Work request = According to the mailing-list post on initials in zoological names, in what year was Tandonia nigra actually described by C. Pfeiffer?

Text block =
◆ ◆ ◆ ◆ ◆ ◆ ◆
[Taxacom] FW: formation of zoological names with Mc, Mac, et
Francisco Welter-Schultes
fwelter at gwdg.de
Tue Sep 1 06:48:12 CDT 2009
Daniel,
use of initials in zoology.
> "I have another funny example on the use of initials.
> www.faunaeur.org currently records a species as Tandonia nigra (C.
> Pfeiffer 1849). There is an error in this string. The species was
> spelled correctly, but it was not described by C. Pfeiffer in 1849.
> Now try to find out the error. Carl Pfeiffer was an important
> malacologist and published in the 1820s. L. Pfeiffer was even more
> important and published in the mid-1800s, including several papers
> in 1849. K. L. Pfeiffer published in the 1950s, also in malacology."
> Is it the year or the author that is wrong? It must have been either
> described by C. Pfeiffer earlier and got a new combination by maybe
> another Pfeiffer in 1849, or it was described by one of the other
> two Pfeiffers (L. or K.L.).
A new combination would not be recorded in zoology, this would very
unlikely be an error source.
What you suspected was exactly what I had suspected - either the
initial of C. Pfeiffer was correct and the year wrong or the inital
wrong and the year correct. I spent much time unsuccessfully trying
to find the species using this strategy.
I found the original description by pure coincidence when screening
articles of a journal volume for a completely different purpose. The
initial C. Pfeiffer was correct, but the year was 1894. There was an
article in that journal by an author whose name was given as "C.
Pfeiffer". I don't know what C. means. The two C. Pfeiffers were
different persons. It is possible that the younger C. Pfeiffer never
published anything else, and that nobody ever got to know ehat "C."
meant.
It is also possible that the database provider (a malacological
expert) knew that Carl Pfeiffer did not live in the 1890s, and
"corrected" 1894 to the earlier date 1849 intentionally.
If only a "Pfeiffer 1849" would have been given in the taxon
name author string in the database, without initials, I would have
searched with much more tolerance. For example I would never have
suspected that Carl Pfeiffer could have described this species, the
1820s were too early for such a species.
◆ ◆ ◆ ◆ ◆ ◆ ◆
Data for review =

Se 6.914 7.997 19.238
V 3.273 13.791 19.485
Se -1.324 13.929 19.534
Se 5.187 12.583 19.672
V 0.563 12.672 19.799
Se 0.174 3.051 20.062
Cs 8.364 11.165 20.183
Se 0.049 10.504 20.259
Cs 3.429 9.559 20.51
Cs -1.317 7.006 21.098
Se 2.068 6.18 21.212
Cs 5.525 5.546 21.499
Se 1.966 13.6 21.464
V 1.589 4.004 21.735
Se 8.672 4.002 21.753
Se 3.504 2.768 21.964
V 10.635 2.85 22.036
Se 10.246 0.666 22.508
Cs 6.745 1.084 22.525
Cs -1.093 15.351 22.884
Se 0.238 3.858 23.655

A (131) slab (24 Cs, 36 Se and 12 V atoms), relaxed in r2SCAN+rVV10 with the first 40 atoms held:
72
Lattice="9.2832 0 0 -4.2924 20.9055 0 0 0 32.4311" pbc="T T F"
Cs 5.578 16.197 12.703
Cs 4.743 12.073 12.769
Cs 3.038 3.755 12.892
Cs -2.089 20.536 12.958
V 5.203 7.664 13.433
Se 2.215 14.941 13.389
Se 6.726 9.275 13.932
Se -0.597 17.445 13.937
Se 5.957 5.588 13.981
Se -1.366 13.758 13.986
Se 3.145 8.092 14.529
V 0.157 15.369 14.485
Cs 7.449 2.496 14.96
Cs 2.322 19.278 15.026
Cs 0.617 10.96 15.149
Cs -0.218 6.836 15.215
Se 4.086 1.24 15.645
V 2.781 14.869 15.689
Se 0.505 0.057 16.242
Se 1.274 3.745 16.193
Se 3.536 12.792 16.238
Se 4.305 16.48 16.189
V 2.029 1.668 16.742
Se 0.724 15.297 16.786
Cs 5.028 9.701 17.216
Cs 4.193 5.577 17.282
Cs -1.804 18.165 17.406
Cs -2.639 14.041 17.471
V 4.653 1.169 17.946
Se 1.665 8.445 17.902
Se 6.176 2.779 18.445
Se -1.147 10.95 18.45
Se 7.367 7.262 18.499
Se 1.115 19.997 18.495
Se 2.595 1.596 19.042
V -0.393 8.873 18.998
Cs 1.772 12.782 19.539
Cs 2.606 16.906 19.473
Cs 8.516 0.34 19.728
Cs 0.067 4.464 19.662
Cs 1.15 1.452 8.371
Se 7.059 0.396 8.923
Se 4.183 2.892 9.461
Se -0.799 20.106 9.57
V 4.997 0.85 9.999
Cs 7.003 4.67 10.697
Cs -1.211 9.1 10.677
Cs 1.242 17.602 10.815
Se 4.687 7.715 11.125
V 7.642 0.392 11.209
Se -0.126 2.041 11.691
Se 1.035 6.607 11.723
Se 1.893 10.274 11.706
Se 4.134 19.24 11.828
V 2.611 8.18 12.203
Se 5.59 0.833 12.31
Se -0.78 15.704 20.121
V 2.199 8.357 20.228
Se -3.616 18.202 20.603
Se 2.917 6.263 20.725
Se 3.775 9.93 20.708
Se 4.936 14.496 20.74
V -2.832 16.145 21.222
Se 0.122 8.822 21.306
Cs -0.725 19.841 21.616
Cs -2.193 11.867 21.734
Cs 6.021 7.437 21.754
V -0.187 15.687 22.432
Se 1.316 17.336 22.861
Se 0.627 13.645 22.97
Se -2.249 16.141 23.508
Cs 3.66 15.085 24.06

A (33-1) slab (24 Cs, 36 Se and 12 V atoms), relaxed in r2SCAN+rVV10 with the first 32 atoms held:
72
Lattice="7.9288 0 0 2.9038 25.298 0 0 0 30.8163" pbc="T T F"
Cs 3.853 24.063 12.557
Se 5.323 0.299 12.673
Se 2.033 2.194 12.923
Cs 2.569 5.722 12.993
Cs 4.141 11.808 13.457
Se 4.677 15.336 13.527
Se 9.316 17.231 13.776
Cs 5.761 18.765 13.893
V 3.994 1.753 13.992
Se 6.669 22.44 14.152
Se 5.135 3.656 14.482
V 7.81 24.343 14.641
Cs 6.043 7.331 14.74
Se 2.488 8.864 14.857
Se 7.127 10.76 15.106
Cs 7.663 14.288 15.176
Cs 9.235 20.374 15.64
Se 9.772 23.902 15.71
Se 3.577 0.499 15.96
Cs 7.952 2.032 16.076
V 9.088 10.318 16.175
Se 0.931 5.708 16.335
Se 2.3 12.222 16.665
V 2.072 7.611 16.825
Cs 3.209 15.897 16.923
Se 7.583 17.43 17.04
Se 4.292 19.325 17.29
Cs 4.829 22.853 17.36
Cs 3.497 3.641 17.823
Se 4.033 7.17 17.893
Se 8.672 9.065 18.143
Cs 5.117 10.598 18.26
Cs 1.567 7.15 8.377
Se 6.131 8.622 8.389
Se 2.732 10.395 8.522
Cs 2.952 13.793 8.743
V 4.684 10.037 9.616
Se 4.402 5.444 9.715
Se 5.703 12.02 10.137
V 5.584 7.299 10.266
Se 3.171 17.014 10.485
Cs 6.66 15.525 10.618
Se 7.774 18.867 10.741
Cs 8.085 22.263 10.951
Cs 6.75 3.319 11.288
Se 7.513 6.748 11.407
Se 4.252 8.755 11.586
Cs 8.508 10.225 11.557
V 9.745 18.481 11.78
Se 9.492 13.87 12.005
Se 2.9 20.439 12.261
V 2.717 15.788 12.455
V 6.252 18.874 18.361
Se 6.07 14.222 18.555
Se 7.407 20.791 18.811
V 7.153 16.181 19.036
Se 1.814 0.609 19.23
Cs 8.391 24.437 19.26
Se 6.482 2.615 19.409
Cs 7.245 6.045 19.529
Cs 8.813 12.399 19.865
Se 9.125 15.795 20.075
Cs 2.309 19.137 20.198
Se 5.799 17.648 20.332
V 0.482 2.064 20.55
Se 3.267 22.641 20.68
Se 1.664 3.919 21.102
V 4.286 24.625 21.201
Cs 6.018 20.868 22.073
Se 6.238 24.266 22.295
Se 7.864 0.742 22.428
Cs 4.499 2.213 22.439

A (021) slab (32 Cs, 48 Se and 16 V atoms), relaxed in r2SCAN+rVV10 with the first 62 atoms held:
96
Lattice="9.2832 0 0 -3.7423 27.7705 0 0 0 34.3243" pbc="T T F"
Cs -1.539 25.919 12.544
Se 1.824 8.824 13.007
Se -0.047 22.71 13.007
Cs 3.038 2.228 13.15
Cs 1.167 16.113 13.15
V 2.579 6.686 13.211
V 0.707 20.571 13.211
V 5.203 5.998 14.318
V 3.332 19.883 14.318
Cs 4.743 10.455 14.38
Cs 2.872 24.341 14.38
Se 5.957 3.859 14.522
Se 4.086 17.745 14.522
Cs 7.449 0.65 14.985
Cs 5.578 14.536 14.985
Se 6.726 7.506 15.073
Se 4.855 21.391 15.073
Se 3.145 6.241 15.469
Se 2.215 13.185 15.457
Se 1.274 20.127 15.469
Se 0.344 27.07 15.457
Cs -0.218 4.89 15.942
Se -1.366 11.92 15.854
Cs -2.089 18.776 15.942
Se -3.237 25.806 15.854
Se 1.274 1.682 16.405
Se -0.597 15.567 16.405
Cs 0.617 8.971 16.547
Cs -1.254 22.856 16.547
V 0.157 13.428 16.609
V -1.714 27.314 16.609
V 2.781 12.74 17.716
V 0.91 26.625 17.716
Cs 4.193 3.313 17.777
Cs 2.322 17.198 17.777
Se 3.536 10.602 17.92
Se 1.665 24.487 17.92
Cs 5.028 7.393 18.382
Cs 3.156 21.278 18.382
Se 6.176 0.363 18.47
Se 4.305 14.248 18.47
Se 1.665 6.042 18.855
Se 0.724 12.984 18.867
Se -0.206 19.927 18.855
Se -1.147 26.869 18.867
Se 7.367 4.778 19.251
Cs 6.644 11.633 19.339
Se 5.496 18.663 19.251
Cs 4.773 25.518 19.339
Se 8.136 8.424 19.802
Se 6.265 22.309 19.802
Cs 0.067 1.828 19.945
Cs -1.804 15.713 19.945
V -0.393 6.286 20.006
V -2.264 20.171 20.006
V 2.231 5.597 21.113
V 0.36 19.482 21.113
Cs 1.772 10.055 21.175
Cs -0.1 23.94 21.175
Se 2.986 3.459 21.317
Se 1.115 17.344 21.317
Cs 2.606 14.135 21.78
◆ ◆ ◆ ◆ ◆ ◆ ◆
Result = 1894